### WHAT TO WORK ON
Lines that contain "density": how many are there in the listing below? Answer with a number and nothing more.

··· DATA FOR THE TASK ···

First-principles data

bismuthyl fluoride (BiOF) (R-3m) (9 GPa) was studied in PET-MAD-S 1.6 (machine-learned potential), where its cell volume per atom equals 14.2 Å³ per atom. In the lab, BiOF (P4/nmm) at ambient pressure shows a volume of 14.57 Å³/atom (diffraction).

Crystal	Space group	System	experiment	Method	Remark	Result
Y6SbP2S3	P-1	C substituting for S (site 2 of 2), 1 in 9	-	DFT (r2SCAN)	-	density of states within about 0.4 eV of the Fermi level 0.270 states/eV per atom
In2GaPSb2	P3m1	(11-20) surface, 4.4 Å film	-	WC	doubtful: it includes the strain energy of another functional's geometry	surface energy 0.43 J/m²
MoSSe	R3m	two-dimensional crystal, 4-layer-thick film	-	HSE06+D3	doubtful	mean electron mass 0.64 electron masses
K2LiAs	Cmcm	neutral As-on-Li antisite (As(Li)), 32 atoms per supercell, pure elements as reference	-	r2SCAN+D4	-	defect formation energy 0.61 eV
GdNi4As2(100) surface	P4_2/mnm	14.4 Å thick film	-	DFT-PBEsol	-	net moment 1.03 μB per atom
CuInSn	R-3m	(11-20) surface, 8.9 Å film	-	vdW-DF-cx	-	work function 4.12 eV
LaPdGaN	P4/nmm	neutral vacant Pd site (Va(Pd)), calculated in a cell of 32 atoms	-	hybrid DFT (HSE06)	-	density of states within about 0.4 eV of the Fermi level 0.285 states/eV per atom
SrRh2SiGe	Cmme	substitutional As on the Si site (As(Si)), on 1 of 6 sublattice sites	-	HSE12s	-	density of states within about 0.4 eV of the Fermi level 0.400 states/eV per atom
Co2Ge	P4/nmm	-	-	BEEF-vdW	-	density of states within about 0.4 eV of the Fermi level 1.099 states/eV per atom; spin polarisation near the Fermi level -62.66 %; largest spin moment on one atom 0.992 μB
MoIr5Al4	P4/mmm	(101) surface, 5.7 Å film	-	hybrid DFT (HSE06)	-	density of states within about 0.2 eV of the Fermi level 0.375 states/eV per atom
InTe	I4/mcm	-	InTe (Fm-3m): volume 29.22 Å³/atom (diffraction)	MACE-MPA-0 (machine-learned potential)	-	volume 33.9 Å³ per atom
NaCl-type MnN	-	-	-	DFT (r2SCAN)	not the ground state	lattice constant a 4.196 Å
Pt2CuIn4	R-3m	-	-	hybrid DFT (HSE06)	-	density of states within about 0.2 eV of the Fermi level 0.376 states/eV per atom
MgCd6ZnS8	P-42m	-	-	hybrid DFT (HSE06)	-	computed widest gap near the Fermi level 2.513 eV; computed gap between filled and empty levels 2.513 eV
Ti2TaC2N	P-3m1	-	-	DFT (r2SCAN)	-	density of states within about 0.4 eV of the Fermi level 0.340 states/eV per atom
In3AsSSe2(100) surface	Pmn2_1	8.2 Å thick film	-	HISS	-	computed band gap 2.29 eV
compound & case & method & remark & result \\
\hline
Cl atom transfer from adsorbed SiCl$_4$ to the Si-terminated C54-TiSi$_2$(111) surface, leaving SiCl$_3$* & - & harmonic transition-state theory on RPBE//rev-vdW-DF2 & - & log10 of the backward rate constant in s⁻¹ (300 °C, per site at unit coverages) 2.3; log10 of the reaction probability per collision from the gas (300 °C) -13.5 \\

···

### FINAL ANSWER
7